According to the article "Questions About a Crisis", what did some of Washington's Middle East experts predict after the seizure of the U.S. embassy in Tehran?

• **Study text**:
-- Opening Marker --

Monday, Dec. 17, 1979
Questions About a Crisis
How will the Iranian situation affect the Saudis and the Soviets?
After the seizure of the U.S. embassy in Tehran by Iranian radicals, some of Washington's Middle East experts predicted that this outrageous violation of international custom would brand Ayatullah Khomeini as a pariah in the Islamic world. The experts were wrong. Certainly the majority of Khomeini's neighboring rulers disapprove of the embassy invasion and the holding of diplomatic hostages. But the denunciations of the Ayatullah have not been as loud or as specific as the U.S. would like. That is partly because Khomeini's skill at rousing Iranian mobs to a pitch of zealotry has caused other leaders to fear that his kind of revolution could take root in their nations.
Last week, as the war of nerves between Tehran and Washington continued, U.S. policymakers were pondering three questions: 1) What was the impact of the crisis on other key states in the Middle East, notably Saudi Arabia? 2) What role was being played by the Soviet Union? 3) How would other nations respond in the event of retaliatory action against Iran by the U.S.?

-- Closing Marker --

• **Data section**:
-- Opening Marker --

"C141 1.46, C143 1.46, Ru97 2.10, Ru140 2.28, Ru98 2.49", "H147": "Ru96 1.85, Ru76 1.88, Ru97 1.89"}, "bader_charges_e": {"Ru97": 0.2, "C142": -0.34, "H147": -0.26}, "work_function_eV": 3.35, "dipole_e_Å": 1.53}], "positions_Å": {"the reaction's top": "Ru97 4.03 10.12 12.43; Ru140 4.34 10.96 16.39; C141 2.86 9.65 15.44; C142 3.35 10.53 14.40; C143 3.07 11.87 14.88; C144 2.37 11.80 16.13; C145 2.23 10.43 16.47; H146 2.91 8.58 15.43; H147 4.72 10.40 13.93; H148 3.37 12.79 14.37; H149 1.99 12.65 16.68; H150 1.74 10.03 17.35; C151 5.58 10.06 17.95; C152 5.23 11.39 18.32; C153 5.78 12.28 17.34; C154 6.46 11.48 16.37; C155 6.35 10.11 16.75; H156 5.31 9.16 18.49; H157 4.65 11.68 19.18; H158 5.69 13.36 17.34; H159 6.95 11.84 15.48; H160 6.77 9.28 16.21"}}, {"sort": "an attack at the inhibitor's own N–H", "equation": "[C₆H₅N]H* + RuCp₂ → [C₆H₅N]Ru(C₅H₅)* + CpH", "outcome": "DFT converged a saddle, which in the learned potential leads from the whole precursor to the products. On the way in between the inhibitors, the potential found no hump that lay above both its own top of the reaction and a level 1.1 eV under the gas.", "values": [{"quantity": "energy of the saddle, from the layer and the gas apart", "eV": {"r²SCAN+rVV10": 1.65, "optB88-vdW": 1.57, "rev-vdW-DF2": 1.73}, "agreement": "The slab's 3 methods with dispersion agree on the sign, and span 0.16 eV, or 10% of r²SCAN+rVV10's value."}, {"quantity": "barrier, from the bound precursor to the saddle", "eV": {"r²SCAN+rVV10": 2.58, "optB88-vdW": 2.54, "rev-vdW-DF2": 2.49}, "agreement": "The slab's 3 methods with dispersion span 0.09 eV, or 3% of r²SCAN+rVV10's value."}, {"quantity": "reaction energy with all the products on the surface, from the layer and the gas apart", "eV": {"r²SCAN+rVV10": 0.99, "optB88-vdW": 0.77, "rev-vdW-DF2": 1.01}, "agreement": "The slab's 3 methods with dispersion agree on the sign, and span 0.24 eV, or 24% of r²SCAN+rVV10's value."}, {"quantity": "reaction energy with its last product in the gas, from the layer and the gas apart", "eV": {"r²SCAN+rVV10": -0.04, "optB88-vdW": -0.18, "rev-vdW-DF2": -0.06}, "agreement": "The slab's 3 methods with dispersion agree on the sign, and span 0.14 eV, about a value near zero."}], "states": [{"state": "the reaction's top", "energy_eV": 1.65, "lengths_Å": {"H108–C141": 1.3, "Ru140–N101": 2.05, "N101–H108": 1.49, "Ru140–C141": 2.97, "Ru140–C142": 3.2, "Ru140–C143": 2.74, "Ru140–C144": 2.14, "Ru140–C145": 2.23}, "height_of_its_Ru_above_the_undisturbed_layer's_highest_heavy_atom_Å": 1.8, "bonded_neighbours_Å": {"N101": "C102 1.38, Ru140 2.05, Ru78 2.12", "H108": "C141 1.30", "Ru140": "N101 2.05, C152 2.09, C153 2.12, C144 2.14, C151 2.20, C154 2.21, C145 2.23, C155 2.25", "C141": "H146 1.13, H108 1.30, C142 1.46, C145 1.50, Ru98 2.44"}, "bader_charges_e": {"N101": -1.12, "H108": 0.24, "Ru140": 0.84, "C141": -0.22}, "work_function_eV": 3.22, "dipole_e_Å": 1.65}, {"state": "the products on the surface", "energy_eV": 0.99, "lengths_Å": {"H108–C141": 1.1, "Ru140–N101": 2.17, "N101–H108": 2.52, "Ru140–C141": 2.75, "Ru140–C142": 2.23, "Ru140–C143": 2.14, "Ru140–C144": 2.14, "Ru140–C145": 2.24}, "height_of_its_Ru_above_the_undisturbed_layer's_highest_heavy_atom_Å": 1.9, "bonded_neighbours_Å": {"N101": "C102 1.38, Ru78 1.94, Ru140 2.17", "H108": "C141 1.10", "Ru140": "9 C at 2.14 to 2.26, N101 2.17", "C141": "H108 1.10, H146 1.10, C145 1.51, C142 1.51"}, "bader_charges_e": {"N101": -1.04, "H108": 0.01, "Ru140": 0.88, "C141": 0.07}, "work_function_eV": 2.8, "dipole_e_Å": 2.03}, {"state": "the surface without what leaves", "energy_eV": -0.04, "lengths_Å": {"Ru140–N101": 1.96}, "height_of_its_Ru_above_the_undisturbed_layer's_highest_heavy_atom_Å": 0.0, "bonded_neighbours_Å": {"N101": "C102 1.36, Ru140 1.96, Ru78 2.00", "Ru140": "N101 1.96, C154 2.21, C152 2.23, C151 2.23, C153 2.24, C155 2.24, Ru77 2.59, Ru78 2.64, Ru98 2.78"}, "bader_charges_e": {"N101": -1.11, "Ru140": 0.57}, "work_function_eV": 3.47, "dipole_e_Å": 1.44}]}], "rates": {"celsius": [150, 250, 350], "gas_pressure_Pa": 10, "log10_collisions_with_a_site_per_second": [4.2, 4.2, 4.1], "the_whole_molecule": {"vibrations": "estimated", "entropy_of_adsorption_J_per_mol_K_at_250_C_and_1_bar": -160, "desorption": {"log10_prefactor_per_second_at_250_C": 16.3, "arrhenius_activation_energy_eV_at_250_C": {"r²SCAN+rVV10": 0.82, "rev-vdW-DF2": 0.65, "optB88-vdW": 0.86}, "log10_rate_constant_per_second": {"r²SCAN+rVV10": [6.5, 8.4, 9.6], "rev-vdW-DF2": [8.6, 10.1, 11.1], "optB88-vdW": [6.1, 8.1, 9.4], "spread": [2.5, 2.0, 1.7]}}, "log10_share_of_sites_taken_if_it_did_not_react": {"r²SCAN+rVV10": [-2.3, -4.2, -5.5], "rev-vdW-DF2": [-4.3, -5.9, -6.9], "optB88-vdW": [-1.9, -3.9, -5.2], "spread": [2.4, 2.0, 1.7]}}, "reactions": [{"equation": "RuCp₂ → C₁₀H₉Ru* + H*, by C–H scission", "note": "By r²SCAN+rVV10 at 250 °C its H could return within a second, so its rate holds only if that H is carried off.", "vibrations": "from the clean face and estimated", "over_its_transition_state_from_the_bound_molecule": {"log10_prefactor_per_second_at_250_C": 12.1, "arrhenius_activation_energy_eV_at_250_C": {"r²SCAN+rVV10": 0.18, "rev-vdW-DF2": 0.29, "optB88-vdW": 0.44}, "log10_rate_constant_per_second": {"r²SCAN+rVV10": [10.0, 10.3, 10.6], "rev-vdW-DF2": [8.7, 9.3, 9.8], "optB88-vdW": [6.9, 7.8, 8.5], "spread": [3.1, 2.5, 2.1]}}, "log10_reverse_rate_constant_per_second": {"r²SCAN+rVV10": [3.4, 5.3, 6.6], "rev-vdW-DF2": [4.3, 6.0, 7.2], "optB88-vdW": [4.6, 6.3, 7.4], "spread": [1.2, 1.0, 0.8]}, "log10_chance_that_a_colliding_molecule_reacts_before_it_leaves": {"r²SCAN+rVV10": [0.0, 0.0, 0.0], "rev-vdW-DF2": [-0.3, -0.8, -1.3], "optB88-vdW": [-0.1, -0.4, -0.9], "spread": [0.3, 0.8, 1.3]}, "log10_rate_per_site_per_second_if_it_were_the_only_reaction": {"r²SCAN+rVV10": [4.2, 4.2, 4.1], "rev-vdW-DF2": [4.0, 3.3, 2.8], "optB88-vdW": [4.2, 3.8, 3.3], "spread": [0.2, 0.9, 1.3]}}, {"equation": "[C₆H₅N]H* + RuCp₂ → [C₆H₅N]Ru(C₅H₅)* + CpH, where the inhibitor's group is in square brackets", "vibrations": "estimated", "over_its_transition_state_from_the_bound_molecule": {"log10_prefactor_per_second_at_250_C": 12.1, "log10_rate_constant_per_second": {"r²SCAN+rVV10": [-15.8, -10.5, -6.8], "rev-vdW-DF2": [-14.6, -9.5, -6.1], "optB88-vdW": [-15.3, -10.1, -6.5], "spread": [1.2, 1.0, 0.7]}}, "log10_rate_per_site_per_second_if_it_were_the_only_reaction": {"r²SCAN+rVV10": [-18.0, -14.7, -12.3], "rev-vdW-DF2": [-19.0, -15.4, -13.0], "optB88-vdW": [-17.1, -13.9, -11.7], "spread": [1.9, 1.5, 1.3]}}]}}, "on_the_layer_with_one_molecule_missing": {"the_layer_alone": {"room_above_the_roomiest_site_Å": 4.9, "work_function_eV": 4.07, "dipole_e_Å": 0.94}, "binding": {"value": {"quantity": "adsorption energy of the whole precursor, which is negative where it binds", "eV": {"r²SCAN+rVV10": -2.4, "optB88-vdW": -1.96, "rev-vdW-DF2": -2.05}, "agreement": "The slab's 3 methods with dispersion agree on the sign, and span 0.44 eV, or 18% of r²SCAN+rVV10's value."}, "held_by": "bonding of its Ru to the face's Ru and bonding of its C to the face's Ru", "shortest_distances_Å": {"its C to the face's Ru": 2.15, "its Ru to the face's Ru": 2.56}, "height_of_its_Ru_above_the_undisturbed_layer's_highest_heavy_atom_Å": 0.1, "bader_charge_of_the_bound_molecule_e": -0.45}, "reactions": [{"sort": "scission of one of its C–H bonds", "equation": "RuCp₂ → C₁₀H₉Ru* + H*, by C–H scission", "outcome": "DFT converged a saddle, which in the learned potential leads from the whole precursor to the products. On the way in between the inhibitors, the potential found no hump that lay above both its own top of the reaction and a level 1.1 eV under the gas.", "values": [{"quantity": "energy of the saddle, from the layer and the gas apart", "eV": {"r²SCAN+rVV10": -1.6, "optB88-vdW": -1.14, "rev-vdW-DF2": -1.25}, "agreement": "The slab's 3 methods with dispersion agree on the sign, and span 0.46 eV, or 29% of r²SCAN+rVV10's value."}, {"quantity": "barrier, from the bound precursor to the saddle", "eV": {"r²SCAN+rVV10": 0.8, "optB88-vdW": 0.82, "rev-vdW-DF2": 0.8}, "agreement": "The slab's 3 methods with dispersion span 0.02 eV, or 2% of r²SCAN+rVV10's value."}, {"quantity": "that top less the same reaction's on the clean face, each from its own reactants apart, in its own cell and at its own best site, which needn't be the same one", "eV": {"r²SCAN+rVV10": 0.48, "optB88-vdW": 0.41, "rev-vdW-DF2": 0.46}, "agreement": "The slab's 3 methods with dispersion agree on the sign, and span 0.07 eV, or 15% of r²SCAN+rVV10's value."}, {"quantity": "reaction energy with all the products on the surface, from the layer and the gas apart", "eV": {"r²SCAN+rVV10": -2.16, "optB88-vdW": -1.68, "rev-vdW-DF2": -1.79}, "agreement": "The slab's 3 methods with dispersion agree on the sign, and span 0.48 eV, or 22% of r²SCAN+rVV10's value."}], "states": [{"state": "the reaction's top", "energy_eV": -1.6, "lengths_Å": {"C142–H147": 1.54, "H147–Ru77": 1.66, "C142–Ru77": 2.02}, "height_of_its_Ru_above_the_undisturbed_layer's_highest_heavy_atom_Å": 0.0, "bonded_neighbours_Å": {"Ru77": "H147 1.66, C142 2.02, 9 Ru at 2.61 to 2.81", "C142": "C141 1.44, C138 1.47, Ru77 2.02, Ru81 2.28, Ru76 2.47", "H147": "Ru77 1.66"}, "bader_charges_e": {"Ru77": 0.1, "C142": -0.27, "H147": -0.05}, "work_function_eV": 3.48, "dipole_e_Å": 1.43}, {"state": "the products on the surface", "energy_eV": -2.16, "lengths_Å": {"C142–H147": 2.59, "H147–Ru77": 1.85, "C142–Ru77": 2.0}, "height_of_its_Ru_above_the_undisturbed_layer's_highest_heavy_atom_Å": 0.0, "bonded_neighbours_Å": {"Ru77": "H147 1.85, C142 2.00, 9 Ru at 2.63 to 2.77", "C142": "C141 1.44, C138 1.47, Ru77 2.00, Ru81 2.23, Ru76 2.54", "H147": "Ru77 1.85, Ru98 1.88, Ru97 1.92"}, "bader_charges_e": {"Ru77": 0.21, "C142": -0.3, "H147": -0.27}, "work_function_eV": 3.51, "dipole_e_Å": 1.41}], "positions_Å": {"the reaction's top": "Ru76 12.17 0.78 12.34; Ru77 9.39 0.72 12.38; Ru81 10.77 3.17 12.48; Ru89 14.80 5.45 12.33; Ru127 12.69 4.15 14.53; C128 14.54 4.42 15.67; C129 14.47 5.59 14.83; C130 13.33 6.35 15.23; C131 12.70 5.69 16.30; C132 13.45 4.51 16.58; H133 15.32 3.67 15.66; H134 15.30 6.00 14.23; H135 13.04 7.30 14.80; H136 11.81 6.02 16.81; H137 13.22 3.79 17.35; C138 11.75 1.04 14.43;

-- Closing Marker --
-- Opening Marker --

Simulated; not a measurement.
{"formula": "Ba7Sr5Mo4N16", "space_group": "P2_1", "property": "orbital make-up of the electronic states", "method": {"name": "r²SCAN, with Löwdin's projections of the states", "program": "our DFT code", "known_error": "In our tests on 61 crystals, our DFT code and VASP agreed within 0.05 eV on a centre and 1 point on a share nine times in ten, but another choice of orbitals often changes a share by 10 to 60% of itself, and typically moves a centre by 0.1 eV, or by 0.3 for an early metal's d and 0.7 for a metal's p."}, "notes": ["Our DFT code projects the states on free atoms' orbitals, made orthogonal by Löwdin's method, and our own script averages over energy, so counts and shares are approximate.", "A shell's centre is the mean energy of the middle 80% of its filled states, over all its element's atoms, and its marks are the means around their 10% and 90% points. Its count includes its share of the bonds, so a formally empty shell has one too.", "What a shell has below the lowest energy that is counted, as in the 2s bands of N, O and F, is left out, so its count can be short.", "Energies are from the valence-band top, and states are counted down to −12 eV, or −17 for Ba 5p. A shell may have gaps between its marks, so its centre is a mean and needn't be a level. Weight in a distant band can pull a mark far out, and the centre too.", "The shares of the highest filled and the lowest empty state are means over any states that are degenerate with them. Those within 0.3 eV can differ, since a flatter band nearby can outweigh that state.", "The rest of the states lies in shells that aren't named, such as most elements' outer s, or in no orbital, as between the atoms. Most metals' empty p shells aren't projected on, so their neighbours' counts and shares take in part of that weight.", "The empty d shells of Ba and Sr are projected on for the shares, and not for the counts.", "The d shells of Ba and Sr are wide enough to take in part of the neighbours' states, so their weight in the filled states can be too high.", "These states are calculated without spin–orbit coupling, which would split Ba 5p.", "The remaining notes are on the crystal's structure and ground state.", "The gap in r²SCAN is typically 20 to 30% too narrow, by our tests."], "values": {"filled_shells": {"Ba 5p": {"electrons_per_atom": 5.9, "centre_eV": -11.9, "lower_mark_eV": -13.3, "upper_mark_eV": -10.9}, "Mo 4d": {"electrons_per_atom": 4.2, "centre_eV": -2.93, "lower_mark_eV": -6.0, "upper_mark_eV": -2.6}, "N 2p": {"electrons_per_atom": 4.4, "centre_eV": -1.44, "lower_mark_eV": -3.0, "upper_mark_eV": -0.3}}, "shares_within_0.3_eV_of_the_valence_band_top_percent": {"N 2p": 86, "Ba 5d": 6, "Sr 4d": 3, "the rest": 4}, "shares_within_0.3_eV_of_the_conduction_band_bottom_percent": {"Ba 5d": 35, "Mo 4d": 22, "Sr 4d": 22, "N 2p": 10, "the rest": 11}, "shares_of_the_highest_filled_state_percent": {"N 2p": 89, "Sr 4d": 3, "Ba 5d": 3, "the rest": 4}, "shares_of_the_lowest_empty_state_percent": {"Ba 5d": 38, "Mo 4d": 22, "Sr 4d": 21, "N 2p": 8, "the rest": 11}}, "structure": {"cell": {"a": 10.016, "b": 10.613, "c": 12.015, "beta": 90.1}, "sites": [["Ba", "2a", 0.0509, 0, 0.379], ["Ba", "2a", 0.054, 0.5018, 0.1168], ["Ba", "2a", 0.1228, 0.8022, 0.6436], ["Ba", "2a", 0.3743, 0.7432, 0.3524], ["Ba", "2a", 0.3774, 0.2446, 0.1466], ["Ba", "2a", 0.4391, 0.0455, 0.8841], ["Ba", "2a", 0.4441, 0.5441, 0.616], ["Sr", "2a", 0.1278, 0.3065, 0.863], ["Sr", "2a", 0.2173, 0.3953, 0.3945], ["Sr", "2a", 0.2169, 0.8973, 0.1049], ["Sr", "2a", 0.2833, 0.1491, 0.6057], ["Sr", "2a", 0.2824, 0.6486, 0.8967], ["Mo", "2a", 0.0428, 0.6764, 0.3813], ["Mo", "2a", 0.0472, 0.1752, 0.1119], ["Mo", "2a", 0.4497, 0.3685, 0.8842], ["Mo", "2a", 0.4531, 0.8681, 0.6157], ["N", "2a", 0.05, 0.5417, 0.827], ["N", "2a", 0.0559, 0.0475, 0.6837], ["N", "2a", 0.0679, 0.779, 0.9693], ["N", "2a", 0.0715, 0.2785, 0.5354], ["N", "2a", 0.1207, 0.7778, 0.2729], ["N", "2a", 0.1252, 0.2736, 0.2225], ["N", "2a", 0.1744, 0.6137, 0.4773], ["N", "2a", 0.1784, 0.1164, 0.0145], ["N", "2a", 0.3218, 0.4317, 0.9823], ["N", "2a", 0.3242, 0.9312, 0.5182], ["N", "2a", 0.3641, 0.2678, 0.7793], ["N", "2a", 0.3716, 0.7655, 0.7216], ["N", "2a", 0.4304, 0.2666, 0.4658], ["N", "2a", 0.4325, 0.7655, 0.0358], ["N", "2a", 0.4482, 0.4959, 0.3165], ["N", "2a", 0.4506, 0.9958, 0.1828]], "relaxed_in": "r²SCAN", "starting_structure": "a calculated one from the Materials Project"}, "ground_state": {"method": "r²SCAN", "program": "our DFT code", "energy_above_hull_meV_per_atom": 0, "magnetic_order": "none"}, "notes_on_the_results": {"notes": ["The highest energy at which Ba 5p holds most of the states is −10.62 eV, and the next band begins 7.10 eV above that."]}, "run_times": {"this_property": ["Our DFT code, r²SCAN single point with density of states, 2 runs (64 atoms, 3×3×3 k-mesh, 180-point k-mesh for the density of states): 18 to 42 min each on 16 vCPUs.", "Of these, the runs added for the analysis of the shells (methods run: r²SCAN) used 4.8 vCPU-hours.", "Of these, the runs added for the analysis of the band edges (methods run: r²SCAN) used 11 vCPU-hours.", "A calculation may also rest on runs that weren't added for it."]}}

-- Closing Marker --

• **Finished exercise**: That this outrageous violation of international custom would brand Ayatullah Khomeini as a pariah in the Islamic world.